Introduction
This document defines a binary representation of a value-graph with strict encoding rules. The output octet sequence is always the same for a given graph.
Key words
The key words ‘MUST,’ ‘MUST NOT,’ ‘REQUIRED,’ ‘SHALL,’ ‘SHALL NOT,’ ‘SHOULD,’ ‘SHOULD NOT,’ ‘RECOMMENDED,’ ‘NOT RECOMMENDED,’ ‘MAY,’ and ‘OPTIONAL’ in this document are to be interpreted as described in BCP 14 [RFC2119] [RFC8174] when, and only when, they appear in all capitals, as shown here.
Representation
The value-graph representation encodes two distinct elements, in the order given, as a sequence of octets:
- value block,
- list of statements (the graph).
Integers
All integers and unsigned and are encoded as follows:
- Let output be an empty sequence of octets.
- Encode the integer into its binary representation using the smallest amount of bits; let bits be this sequence.
- While length of bits is not a multiple of 7 bits:
- Prepend one cleared bit to bits.
- While bits has more than 7 bits:
- Pop the first 7 bits from bits and store these 7 bits as the least significant 7 bits of an octet octet.
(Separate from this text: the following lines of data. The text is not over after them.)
DFT results

formula & space group & case & functional & remark & phonon frequency (below which 50% of the heat is carried) [THz] & phonon mean free path (below which 50% of the heat is carried) [nm] \\
\hline
zinc-blende boron nitride & - & Co substituting for B, charge state -1, 3 unpaired electrons, free-carrier scattering neglected, defect concentration 1 × 10²⁰ cm⁻³, T = 300 K, RTA & HSE06 (partly with r2SCAN force constants) + T-matrix and Boltzmann transport & the same calculation in r2SCAN missed its lab check on dopants that give free carriers; the defect's scattering is probably a little low; leaves out scattering by the defect's spin or reorientation & 10 & 110 \\
cubic boron arsenide & - & Si substituting for B, q = +1, defect density 1×10²⁰ cm⁻³, RTA at 300 K, without phonon-carrier scattering & PBEsol (partly with r2SCAN force constants) + T-matrix and Boltzmann transport & the same calculation in r2SCAN missed its lab check on dopants that give free carriers & 4.3 & 370 \\
4H-SiC & P63mc & interstitial P, 4H polytype, charge +1, no free-carrier scattering, 1e20 defects/cm³, 300 K, relaxation-time approximation & PBEsol (partly with r2SCAN force constants) + T-matrix and Boltzmann transport & the same calculation in r2SCAN missed its lab check on dopants that give free carriers; the defect's scattering is probably a little low; from a small supercell, whose images affect the defect strongly & 2.3 & 1800 \\
wurtzite aluminum nitride & P63mc, no. 186 & H substituting for N, neutral, off-site H, vacancy–interstitial-like, defect concentration 1×10²⁰ cm⁻³, 300 K, RTA & PBEsol (partly with r2SCAN force constants) + T-matrix and Boltzmann transport & the same calculation in r2SCAN missed its lab check & 3.3 & 210 \\
indium gallium zinc oxide & R3m, no. 160 & Be substituting for Zn, RTA, T = 300 K, defect concentration 1×10²⁰ cm⁻³, charge state 0, ordered model & PBEsol (partly with r2SCAN force constants) + T-matrix and Boltzmann transport & the same calculation in r2SCAN missed its lab check; the real, disordered material conducts heat much less well & 1.6 & 220 \\
zinc-blende Ge0.5Si0.5 & - & Hf substituting for Ge, 300 K, relaxation time approx., ordered approximant, 1e20 defects/cc, charge state 0, Hf in its relaxed off-site position & r2SCAN + T-matrix and Boltzmann transport & this method missed its lab check; the real, disordered material conducts heat much less well & 1.7 & 92 \\
hexagonal gallium nitride & - & Mg substituting for Ga, q = -1, defect density 1×10²⁰ cm⁻³, RTA at 300 K, without phonon-carrier scattering & PBEsol (partly with r2SCAN force constants) + T-matrix and Boltzmann transport & the same calculation in r2SCAN missed its lab check on dopants that give free carriers; the defect's scattering is probably a little low & 2.5 & 600 \\
monoclinic gallium oxide & - & Fe substituting for Ga, octahedral Ga site, neutral, 5 unpaired electrons, 1e20 defects/cm³, 300 K, relaxation-time approximation & r2SCAN + T-matrix and Boltzmann transport & this method missed its lab check; leaves out scattering by the defect's spin or reorientation; the change in the bonds probably reaches beyond the atoms calculated & 2.3 & 77 \\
Calculated properties

Q: What does GGA-PBE give for V3MoSiB4 [#59]?
A: The ΔHf is -0.7 eV/atom.

Q: What does r2SCAN+D3 give for LuAl3C3 [#194]?
A: The calculated energy gap is 0.3 eV.

Q: What does r2SCAN+rVV10 give for RbTlPbS2 [#11]?
A: The cell volume per atom is 31 Å3/atom.

In the lab, TiO2 (P42/mnm) shows a band gap of 3.1 eV (rutile, nominal reported gap).
Task: estimate the HSE06 result for rutile TiO2 [P42/mnm].
Answer: calculated energy gap 3.4 eV

Task: estimate the r²SCAN result for NaFe2Ni3 [#191].
Answer: cell volume per atom 14 Å3/atom

Q: What does r²SCAN give for TcO3 [#47]?
A: The magnetization M is 0.0 μB/atom.

In the lab, K2NaMoF6 (Fm-3m) shows a volume of 15.36 Å³/atom (diffraction).
Q: What does GGA-PBE give for K2NaMoF6 [#225]?
A: The cell volume per atom is 16 Å3/atom.

Task: estimate the r²SCAN result for SrCaAuN [#63].
Answer: calculated density 6.49 g cm⁻³, energy above the convex hull of competing phases -26 meV per atom, atomisation energy per atom 3.89 eV/atom and density of states at the Fermi level 0.09 per eV per atom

- Set the most significant bit of octet.
- Append octet to output.
- Pop the first 7 bits from bits and store these 7 bits as the least significant 7 bits of an octet octet.
- Clear the most significant bit of octet.
- Append octet to output.
In other words, 0b1001010010 (10 bits) is extended to 0b00001001010010 (14 bits) and then encoded like this:
- ------- - ------- |1|0000100| |0|1010010| - ------- - ------- octet #1 octet #2
The most-significant bit indicates whether this is the last octet, the remaining 7 bits contains bits of the integer.
Value block
A value block begins with an integer: the length of the whole block, in octets.
After the integer follows a list of structures with the following fields:
- offset: integer.
- length: integer.
- chars: Sequence of characters encoded in UTF-8. [RFC2277]
The length field contains the amount of code points in the following char field.
The offset field contains an offset, in octets, from the beginning of the block, including the block length, pointing to a structure with a prefix for the current one. The value zero means there is no prefix.
In order to reconstruct a value from a structure: copy chars to a buffer; then recusively follow the offset pointer to another structure and prepend its chars to the buffer until there is no prefix.
List of statements
A list of statements begins with an integer: the amount of distinct subjects.
Then for each subject, in ascending order by code point, is the offset into the value block of the corresponding value of the subject, followed by a [list of properties][] of the subject.
A list of properties begins with an integer: the amount of distinct (subject, property) pairs.
Then for each such property, in ascending order by code point, is the offset into the value block of the corresponding value of the property, followed by a list of property values of the property.
A list of property values begins with an integer: the amount of distinct (subject, property, value) tuples, followed by an offset for each property value.
In order to reconstruct the graph: for each subject:
read the next subject into subject,
then for each property:
read the next property into property,
then for each property value:
read the next property value into value and emit a (subject, property, value) tuple.